Many tourists go to Yebisu Garden Place to visit the Museum of Yebisu Beer. We came specifically to visit Tokyo Photographic Art Museum (TOP Museum). Opened in 1995, the museum is known as the only public museum in Japan dedicated to photography. The museum has recently gone through two years of extensive renovations. Three wall display of world famous photographs marked the museum entrance at the end of a colonnade. Three exhibitions were on and we opted to see them all. The first one was “20 Year Anniversary TOP Collection: Scrolling Through Heisei Part 1”, a selection of works taken by Japanese photographers during the present Heisei era (平成). The second was Museum Bhavan by Dayanita Singh, a renowned female photographer who captures the various faces and colours of the magnificently complicated Indian society. The third was World Press Photo 17, the annual award event to compliment a selection of works by the world’s photojournalists in the past year.
The Yebisu Garden Place offers a lot of pleasant public spaces for the community of Ebisu.
Two traditional red brick buildings mark the entrance plaza of Yebisu Garden Place.
Many people arrived at Yebisu Garden Place about the same time as we did, probably going to work.
We arrived at Yebisu Garden Place in the morning at around 9am. We had breakfast at one of the cafe near the entrance of Yebisu Garden Place.
The interior of the cafe was causal and sleek.
Across from the cafe, the Yebisu Beer Museum offers visitors a glimpse of the history of Japanese beer. While a Mitsukoshi department store occupies the opposite side of the entrance square.
A barrel vault atrium and a gentle ramp frame the central axis of Yebisu Garden Place, with the Chateau Restaurant Joël Robuchon at the terminus.

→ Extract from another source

According to PBE, Pb<sub>2</sub>SSe(11-20) (R-3m) (8.6 Å thin film) has an average nearest-neighbor distance of 2.786 Å, a film thickness (nucleus to nucleus) of 6.494 Å and a minimum atomic pair distance r<sub>min</sub> of 2.747 Å. At the PBEsol level, Li<sub>2</sub>HOI(0 0 1) (Pnma) (6.5 Å thin film) shows a surface energy σ of 0.20 J/m^2. At the PBEsol level, a (1 0 0) slab of TiNbO<sub>4</sub> (titanium niobium oxide) (I-4m2) (7.8 Å thin film) shows an average nearest-neighbor distance of 1.875 Å, a film thickness (nucleus to nucleus) of 6.181 Å and a minimum atomic pair distance r<sub>min</sub> of 1.779 Å. At the LDA level, Va<sub>Si</sub><sup>×</sup> in GeSiO<sub>4</sub> (P2<sub>1</sub>) (24-atom simulation cell) shows a total magnetization of the cell of 4 Bohr magnetons and a largest on-site spin moment of 0.903 Bohr magnetons. According to r2SCAN, Ge<sub>Ga</sub> (site 7 of 7) in Ga<sub>7</sub>As<sub>3</sub>Sb<sub>4</sub> (Cm) (3.57% Ge-doped) has an a-axis length of 18.26 Å, a b-axis length of 4.219 Å, a unit-cell parameter c of 10.29 Å, an average distance from the impurity site to the 4 nearest atoms of 2.582 Å and a ΔV<sub>atom</sub>/V<sub>atom</sub> of 0.622 %. At the PBE level, SiC<sub>7</sub> (Amm2) shows an a-axis length of 2.671 Å, a b-axis length of 5.404 Å, a unit-cell parameter c of 7.689 Å, a ρ of 3.356 g cm⁻³, an average nearest-neighbor distance of 1.597 Å and a mean nearest-neighbour (NN) distance of silicon for a coordination number of 4 of 1.765 Å. According to r2SCAN, a (1 0 0) slab of YTaO<sub>4</sub> (yttrium tantalum oxide) (P2<sub>1</sub>) (5.1 Å thin film) has a VBM depth below vacuum of 6.98 eV. According to LDA, BaSrTiSnO<sub>6</sub> (Pmmm) has a harmonic mean of the directional hole effective masses of 1.087 m0. At the PBE level, N<sub>O</sub> (site 5 of 6) in La<sub>3</sub>YO<sub>6</sub> (lanthanum yttrium oxide) (Cm) (8.33% N-doped) shows a total magnetization of the cell of 1 Bohr magnetons and a largest on-site spin moment of 0.238 Bohr magnetons. According to PBE, Va<sub>W</sub><sup>×</sup> in a sheet of WSSe (36-atom simulation cell) (remark: doubtful) has a VBM depth below vacuum of 4.94 eV. According to PBEsol, Va<sub>Mo</sub><sup>×</sup> (next to 4 Se and 2 Te) in WMoTeSe<sub>3</sub> (Cm) (24-atom supercell, elemental reference states) (remark: doubtful: it includes the strain energy of another functional's geometry) has an E<sub>f</sub> of 4.21 eV. At the r2SCAN level, O<sub>N</sub> (site 2 of 4) in Hf<sub>3</sub>Nb<sub>5</sub>N<sub>8</sub> (hafnium niobium nitride) (Pmm2) (substitution level 1/16) (remark: doubtful: it includes the strain energy of another functional's geometry) shows a substitution energy E<sub>sub</sub> of -1.30 eV. At the SevenNet-l3i5 (machine-learned potential) level, Pd<sub>Ag</sub><sup>×</sup> in intermetallic Pd<sub>2</sub>AgSn<sub>2</sub> (P3m1) (30-atom supercell, elemental reference states) shows an E<sub>f</sub> of -0.51 eV. According to PET-OMat-S (machine-learned potential), a (1 0 0) slab of TiNiGe<sub>2</sub> (titanium nickel germanide) (Pmn2<sub>1</sub>) (3.9 Å thin film) has a surface energy σ of 1.04 J/m^2. At the PBEsol level, Si<sub>2</sub>CGe(1 0 0) (Pmn2<sub>1</sub>) (5.1 Å thin film) shows a surface energy σ of 1.41 J/m^2. At the LDA level, Al<sub>Si</sub> in ringwoodite (Mg<sub>2</sub>SiO<sub>4</sub>) (substitution level 1/8) shows a total magnetization of the cell of 1 Bohr magnetons and a largest on-site spin moment of 0.084 Bohr magnetons. According to r2SCAN, Cs<sub>2</sub>BrI(1 1 0) (P4/mmm) (6.2 Å thin film) has an E<sub>vac</sub> − E<sub>CBM</sub> of 0.98 eV. According to PET-OMat-S+D3(BJ) (machine-learned potential), Va<sub>O</sub><sup>×</sup> in alpha-quartz GeO<sub>2</sub> (27-site supercell, μ_Ge at the Ge-rich limit) has an E<sub>f</sub> of 0.69 eV. According to PBE, Cs<sub>2</sub>SnI<sub>6</sub> double perovskite(1 1 1) (20.9 Å thin film) has a VBM depth below vacuum of 5.70 eV. In the lab, Cs2SnI6 (Fm-3m) shows an ionisation energy of 5.94 eV (powder, 300 K, UPS). According to PBE+D3(BJ), HfZrS3Se (Cm) has a harmonic mean of the directional hole effective masses of 0.553 m0. At the PBE level, W<sub>Se</sub><sup>×</sup> in WMoSeTe<sub>3</sub> (P3m1) (24-atom supercell, elemental reference states) (remark: doubtful: it includes the strain energy of another functional's geometry) shows an E<sub>f</sub> of 5.22 eV. According to PBE, a (10-10)-cut slab of intermetallic YAuSn (≈8 Å thick, Sn → Ge substitution at the outermost Sn sites) has an average nearest-neighbor distance of 2.788 Å, a height difference Δz between the highest and lowest atoms of 6.692 Å and a distance from a substituted site to the nearest host atom in the film of 2.627 Å. At the r2SCAN level, Ti<sub>W</sub> in W (Im-3m) (substitution level 1/32) shows an electronic DOS in a window of about ±0.4 eV centered on the Fermi energy of 0.388 states/eV per atom. According to PBE, BaCo<sub>2</sub>P<sub>2</sub>O<sub>8</sub> (R-3) has a ρ of 4.558 g cm⁻³, an average nearest-neighbor distance of 1.739 Å, an a-axis length of 4.820 Å, a unit-cell parameter c of 24.18 Å and a mean nearest-neighbour (NN) distance of phosphorus for a coordination number of 4 of 1.559 Å. When BaCo2P2O8 (R-3) is measured, a = 4.855, c = 23.216 Å. According to PET-MAD-S 1.6 (machine-learned potential), InGaAsP(11-20) (P3m1) (8.3 Å thin film) has a surface energy σ of 0.60 J/m^2. At the PBE+D3(BJ) level, Al substituting for Si in CrSiTe3 (R-3) (1 in 6) shows a substitution energy E<sub>sub</sub> of 0.02 eV. At the PBEsol level, Na<sub>8</sub>Ti<sub>3</sub>SnO<sub>12</sub> (sodium titanium tin oxide) (C2) shows a mean nearest-neighbour (NN) distance of titanium for a coordination number of 6 of 1.996 Å and a mean nearest-neighbour (NN) distance of tin for a coordination number of 6 of 2.087 Å. At the LDA level, Ge<sub>P</sub> (next to 3 Ga and 1 In) in InGa<sub>5</sub>P<sub>3</sub>As<sub>3</sub> (Pm) (substitution level 1/6) shows a calculated largest spacing between adjacent energy levels near the Fermi level of 0.333 eV and a calculated occupied-unoccupied gap of 0.000 eV. At the SevenNet-0 (machine-learned potential) level, In<sub>3</sub>AlO<sub>6</sub> (indium aluminum oxide) (R3) shows a bulk modulus of 160 GPa. At the WC level, a (0 1 0) slab of LiAg<sub>2</sub>Br<sub>3</sub> (lithium silver bromide) (Cmmm) (8.4 Å thin film) shows an E<sub>vac</sub> − E<sub>CBM</sub> of 3.90 eV. At the PBEsol level, the (100) surface of CaBGeP (P4/nmm) (10.0 Å film) (remark: doubtful) shows an electronic DOS in a window of about ±0.2 eV centered on the Fermi energy of 0.256 states/eV per atom. According to SevenNet-0+D3(BJ) (machine-learned potential), chalcopyrite MgGeAs<sub>2</sub> has a formation energy per atom of -0.25 eV atom⁻¹.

We then walked under the canopy to the airy Central Square.
The design of Yebisu Garden Place is dominated by classical layout and axial arrangement.
Classical architectural elements include the colonnades that appear in a number of locations in the complex.
At the Central Square, there were benches painted with playful patterns that marked the 20th anniversary of the complex.
Yebisu Garden Place is frequented with locals. We saw a few who came dressed in traditional garments.
The Chateau Restaurant Joël Robuchon is a famous luxurious venue in the area of Ebisu.
Our main reason coming to Yebisu Garden Place was the TOP Museum (Tokyo Photographic Art Museum), formerly known as the Tokyo Metropolitan Museum of Photography.
The entrance colonnade of the TOP Museum offers visitors a pleasant approach.
Shōji Ueda (植田正治)’s Sand Dune and My Wife III (妻のいる砂丘風景III) , an iconic Robert Capa’s D-Day shots, and Robert Doisneau’s Le baiser de l’hotel de ville (Kiss by the Hotel de Ville) provide a dramatic setting for the museum entrance.
We stayed at the museum for about two hours, seeing three exhibitions including “20 Year Anniversary TOP Collection: Scrolling Through Heisei Part 1”, Dayanita Singh’s Museum Bhavan, and World Press Photo 17. The TOP Museum is a fantastic cultural institution for anyone who love photography. It offers temporary exhibitions on four levels of museum spaces.